Since the 1920s, the 38th Street gang has continued its criminal activities and has evolved to become one of California's most violent street gangs. Members conduct various activities, including drug sales, murder, theft and vandalism. In the late 1980s and early 1990s, the city closed many of its roads in the 38th Street vicinity due to high volume of people coming to purchase narcotics in the area. City administrators hoped that the blocked streets would deter nonresidents from purchasing narcotics. By the late 1990s, a federal task force was set up in order to investigate the gang's involvement in illegal drug trade; this resulted in the arrest of several of its members. The authorities confiscated thousands of dollars in drugs and money, as reported by the Los Angeles Times and local news channels. The group has historically quarreled with various rival gangs for placement and competition, which has resulted in many drive-by shootings and deaths. On August 24, 2004, a law enforcement preliminary injunction terminated the active members of the 38th Street gang, out of the streets, banning them from using firearms, alcohol, graffiti and other dangerous materials in public. 38th Street, being an old and large gang, has accumulated countless rivalries in Los Angeles county and other cities where they have established. During the 1980s, 38th Street became heavily involved in drug sales and trafficking became a specialty crime that some gang members perfected. Today 38th Street relies almost exclusively on narcotics sales and distribution as its only source of revenue.
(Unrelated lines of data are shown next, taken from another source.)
A fitted model's guesses (not first-principles results).

A (100)-oriented surface of cubic Ga2 Li1 Pt1 (Fm-3m) was studied in ML-r2SCAN, where its surface energy per unit area equals 0.99 J m-2.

Machine-learning estimates for known or invented materials

1. BiMg16Sn7O31Se (R3m): ML-r²SCAN0 net moment 0.002 μB per atom
2. monoclinic NbNi2O5 (P21/c): ML-DFT (r2SCAN) volume 10.4 Å³ per atom
3. tetragonal GeHf2Pt9 (P4/mmm): ML-DFT (r2SCAN) rms Fermi velocity 3.31 ×10⁵ m/s
4. monoclinic Na4S4Th (C2/m): ML-DFT (r2SCAN) formation energy with spin-orbit coupling -1.68 eV/atom
5. KBa4GdIn4O12 (Cmmm): ML-hybrid DFT (HSE06) volume 16.5 Å³ per atom
6. tetragonal Ge3Pt12Ta (P4/mmm): ML-DFT (r2SCAN) interband ε2 (1.25 eV) 27.4
7. monoclinic As15Ge6La2Sb3Zn12 (C2): ML-r²SCAN+rVV10 estimated least direct gap with spin-orbit coupling 0.42 eV
8. Cd3SeO6 (R-3): ML-DFT (r2SCAN) electron density of states mass 0.252 m_e
9. rhombohedral Au2PtRh (R3m): ML-DFT (r2SCAN) colour CIELAB (L*) 86.1
10. tetragonal BaBeS5Sc2 (I4/mcm): ML-DFT (r2SCAN) widest phonon gap 121 cm-1
11. orthorhombic Bi5Ru3Y2 (Ibam): ML-DFT (r2SCAN) interband ε2 (2 eV) 18.8
12. orthorhombic Ba2La2Se5 (Cmcm): ML-r²SCAN+rVV10 net moment 0.000 μB per atom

In February 2011 the FBI arrested 37 suspects connected to the 38th Street. They were arrested on narcotics and firearms charges. The 38th Street gang is the subject of a 130-page grand jury indictment alleging violations of the federal Racketeer Influenced and Corrupt Organizations statute. Some 53 defendants are charged with violating the federal law by acting on behalf of the gang and participating in murders, murder plots, attempted murders, narcotics trafficking, robberies, extortion and witness intimidation.